The Sydney Morning Herald March 28 2003, 9:41 AM
Near Basra, Iraq: British military interrogators claim captured Iraqi soldiers have told them that al-Qaeda terrorists are fighting on the side of Saddam Hussein’s forces against allied troops near Basra.
At least a dozen members of Osama bin Laden’s network are in the town of Az Zubayr where they are coordinating grenade and gun attacks on coalition positions, according to the Iraqi prisoners of war.
It was believed that last night (Thursday) British forces were preparing a military strike on the base where the al-Qaeda unit was understood to be holed up.
A senior British military source inside Iraq said: “The information we have received from PoWs today is that an al-Qaeda cell may be operating in Az Zubayr. There are possibly around a dozen of them and that is obviously a matter of concern to us.”
If terrorists are found, it would be the first proof of a direct link between Saddam’s regime and Osama bin Laden, the mastermind of the 11 September attacks on New York and Washington.
The connection would give credibility to the argument that Tony Blair used to justify war against Saddam – a “nightmare scenario” in which he might eventually pass weapons of mass destruction to terrorists.
On Wednesday Donald Rumsfeld, the US defence secretary, said the coalition had solid evidence that senior al-Qaeda operatives have visited Baghdad in the past.
Rumsfeld said Saddam had an “evolving” relationship with the terror network.
The presence of fanatical al-Qaeda terrorists would go some way to explaining the continued resistance to US and British forces in southern Iraq, an area dominated by Shi’ite Muslims traditionally hostile to
Heavy fighting continued around the besieged city of Basra yesterday after British forces destroyed 14 Iraqi tanks which had struck out towards the Al Faw peninsula.
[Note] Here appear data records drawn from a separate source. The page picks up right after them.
{"compound": "amorphous In-Ga-Zn oxide (In:Ga:Zn = 1:3:2)", "system": "Zn atom (neighbours O at 1.95, 1.97, 1.99 and 2.16 Å; H at 1.75 Å; nearest metal Ga at 2.85 Å; 1.75 Å from the defect) at interstitial H (charge 0; as H on metal; nearest metals Zn at 1.7 Å, Ga at 2.8 Å, Ga at 2.8 Å, Zn at 3.0 Å and Zn at 3.1 Å)", "method": "HSE06 on r²SCAN geometries", "remark": "a learned potential made the glass; the structure isn't a minimum in HSE06; the isotropic part lacks core polarization; this form is never the stable one in HSE06", "Fermi contact term a_iso for ⁶⁷Zn [MHz]": -39.7, "smallest-magnitude principal value of the ⁶⁷Zn hyperfine tensor [MHz]": -22.7, "principal ⁶⁷Zn HFCC (middle in magnitude) [MHz]": -38.5, "largest-magnitude ⁶⁷Zn A-tensor principal component [MHz]": -57.8}
{"compound": "clean (0001) surface of ruthenium", "system": "reaction [C7H5O]* + Ru(EtCp)2 → EtCp* + [C7H5O]Ru(EtCp)* (Ru(EtCp)2 = bis(ethylcyclopentadienyl)ruthenium) at a full inhibitor layer of benzaldehyde (bound by benzaldehyde → C7H5O* + ½ H2; 2.5 per nm²), less one molecule per cell,, 1.57 nm² periodic slab, gas held at 10 Pa", "method": "transition-state theory on r²SCAN+rVV10", "remark": "not checked against measurements; the product can fall back, so it assumes a further step that takes 1 s; with estimated vibrations", "base-10 logarithm of the per-site net rate in s⁻¹ at 150 °C, assuming no competing reactions": -19.5, "base-10 logarithm of the per-site net rate in s⁻¹ at 250 °C, assuming no competing reactions": -18.5, "base-10 logarithm of the per-site net rate in s⁻¹ at 350 °C, assuming no competing reactions": -17.9}
{"compound": "ZnInGaO4", "space_group": "R3m, rhombohedral", "system": "beryllium substitutional on zinc, ordered model, q = 0, defect density 1e20 cm⁻³, orientational average", "method": "HSE06 (partly with r²SCAN force constants) + T-matrix and Boltzmann transport", "remark": "the same calculation in r2SCAN missed its lab check; the real, disordered material conducts heat much less well", "lattice thermal conductivity at 300 K with a boundary scattering length of 20 nm [W/mK]": 5.32, "lattice thermal conductivity at 300 K with a boundary scattering length of 100 nm [W/mK]": 9.41, "lattice thermal conductivity at 300 K with a boundary scattering length of 1000 nm [W/mK]": 16.1}
{"compound": "gaseous AuCl(CNMe)⁺", "system": "doublet, cation of: chloro(methyl isocyanide)gold", "method": "ωB97X-D3(BJ)", "Au partial atomic charge (Hirshfeld) [e]": 0.42, "Cl partial atomic charge (Hirshfeld) [e]": 0.20, "Hirshfeld charge on the methyl isocyanide ligand [e]": 0.38, "Hirshfeld spin population on the Au atom": 0.21, "Hirshfeld spin population on the Cl atom": 0.77, "Hirshfeld spin population on the methyl isocyanide ligand": 0.02}
{"compound": "dissociation of SiIOC(CH3)(CHC(CH3)(O))* into SiOC(CH3)(CHC(CH3)(O))* and I* on Si-terminated IrSi(011) (lattice parameters b < a < c)", "method": "harmonic transition-state theory on r²SCAN+rVV10//rev-vdW-DF2", "remark": "the same calculation in rev-vdW-DF2 missed its lab check on barriers", "log10 k_fwd (s⁻¹) at 200 °C": 2.7, "log10 k_fwd (s⁻¹) at 300 °C": 4.4, "log10 k_fwd (s⁻¹) at 400 °C": 5.6, "log10 of the reverse reaction rate per site in s⁻¹ at unit coverages and 300 °C": 8.3}
{"compound": "the reaction NH3* + Br* → NH2* + HBr* on Al-terminated Al3Ta(110)", "method": "optB88-vdW//rev-vdW-DF2", "remark": "not checked against measurements", "reaction energy with each species adsorbed separately [eV]": 1.07}
{"compound": "Al3Ti", "space_group": "I4/mmm, tetragonal", "system": "free-standing 0.46 nm thick (112) film, D022 structure, 2 atomic layers, 300 K, current along [11-1]", "method": "r²SCAN", "remark": "not checked against measurements; magnetic here, unlike the bulk, perhaps spuriously; functionals differ widely on its moments", "G_ball/W (ΔE_F = -0.2 eV) [G₀/nm]": 1.58, "G_ball/W (ΔE_F = -0.1 eV) [G₀/nm]": 1.83, "G_ball/W (ΔE_F = +0.1 eV) [G₀/nm]": 2.57, "G_ball/W (ΔE_F = +0.2 eV) [G₀/nm]": 2.78}
{"compound": "CH3NC(CH3)NCH2* dissociation to CH3NC(CH3)NCH* + H* at the (111) surface of nickel", "method": "r²SCAN+rVV10//rev-vdW-DF2", "remark": "not checked against measurements", "reaction energy with each species adsorbed separately [eV]": -0.03}
{"compound": "initially clean, siloxane-terminated α-quartz SiO2(0001) surface after adsorption of 7.0 HF molecules per nm²", "system": "reaction HF(g) → HF(surface, split or whole), 1.44 nm² surface cell", "method": "HSE06//r²SCAN+rVV10", "remark": "not checked against measurements; a rebuilt layer, which a real surface needn't reach", "avg. reaction energy, zero to current coverage [eV]": -1.01, "mean reaction energy between 4.9 nm⁻² and this coverage [eV]": -0.56}
{"compound": "monoclinic HfO2", "system": "indium substitutional on hafnium, under the most favourable growth conditions for the dopant, Δμ_In = -2.98 eV and Δμ_Hf = -9.21 eV relative to the elemental phases", "method": "r²SCAN with HSE06 band edges", "remark": "the defect may not keep this charge in a larger cell; not checked against measurements", "formation energy in the -2 charge state with the Fermi level at the valence band maximum [eV]": 9.02}
{"compound": "Ni2Si", "space_group": "Pnma", "system": "(010) surface, axes: 5.0 × 3.7 × 7.0 Å", "method": "r²SCAN+rVV10//rev-vdW-DF2", "remark": "not checked against measurements", "specific surface energy [J/m2]": 2.53}
{"compound": "RhAl", "space_group": "Pm-3m, cubic", "system": "off-center N on Rh's site", "method": "RPBE + defect scattering theory", "remark": "not checked against measurements", "specific residual resistivity (dilute limit) [μΩ cm per at.%]": 18.1}
{"compound": "electron-attachment-induced cleavage of vapor-phase HfCl3I into neutral HfCl2I and the atomic chlorine anion", "method": "CCSD(T)//ωB97X-D3(BJ)", "remark": "not checked against measurements", "thermochemical reaction threshold ΔE(0 K) [eV]": 1.67}
{"compound": "the reaction AlH(CH3)2Cl* + NiCl* → AlH(CH3)Cl* + Ni(CH3)Cl* on Al/Ni-terminated NiAl(110)", "method": "rev-vdW-DF2", "remark": "this method puts whole depositions too far uphill", "reaction energy with each species adsorbed separately [eV]": -0.92}
{"compound": "aqueous conversion of [Ga(C2H3O2)2(H2O)4]⁺ (octahedral, singlet, ligand bound by 2 carboxyl O) to [Ga(C2H3O2)2(H2O)3]⁺ (octahedral, singlet, ligand bound by 3 carboxyl O)", "system": "balanced by liquid water; ligand, in any protonation state: acetate", "method": "LC-ωPBE-D3(BJ)/SMD//B3LYP-D4 with no outer waters", "remark": "not checked against measurements", "standard Gibbs energy change (ΔG°, 25 °C) [kJ/mol]": 2.6}
{"compound": "one Bi atom on a free-standing 1H-WSe2 sheet with a WSe3 vacancy complex cut from the top side, three Se neighbours of the missing W being absent", "method": "rev-vdW-DF2 on r²SCAN+rVV10 geometries", "remark": "the same calculation in r2SCAN+rVV10 missed its lab check", "E_bind at the most favourable binding site, free-atom reference, positive when bound [eV]": 2.62, "relative energy of the permeation transition state (reference: isolated atom) [eV]": -1.29, "energy at the most stable site relative to an adatom on the pristine sheet [eV]": -2.29, "E_TS for penetration vs. adatom on the pristine sheet [eV]": -0.96}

Military commanders have decided against launching an attack on Basra because of fears the operation would result in a Stalingrad-style street battle.
It is estimated the Iraqi military forces in the area have been reduced to 30 per cent fighting strength but have now embedded themselves within civilian buildings in the city.
Armed raids have destroyed transmitters and taken state radio and television off the air in Basra and effectively cutting off its communications with Baghdad.
British tanks from the 7th Armoured Brigade, the Desert Rats, could be sent into Basra if there is a sudden civilian uprising against Saddam’s forces.
Last night, forces around the city heard loud explosions as coalition helicopter gunships were sent into the area.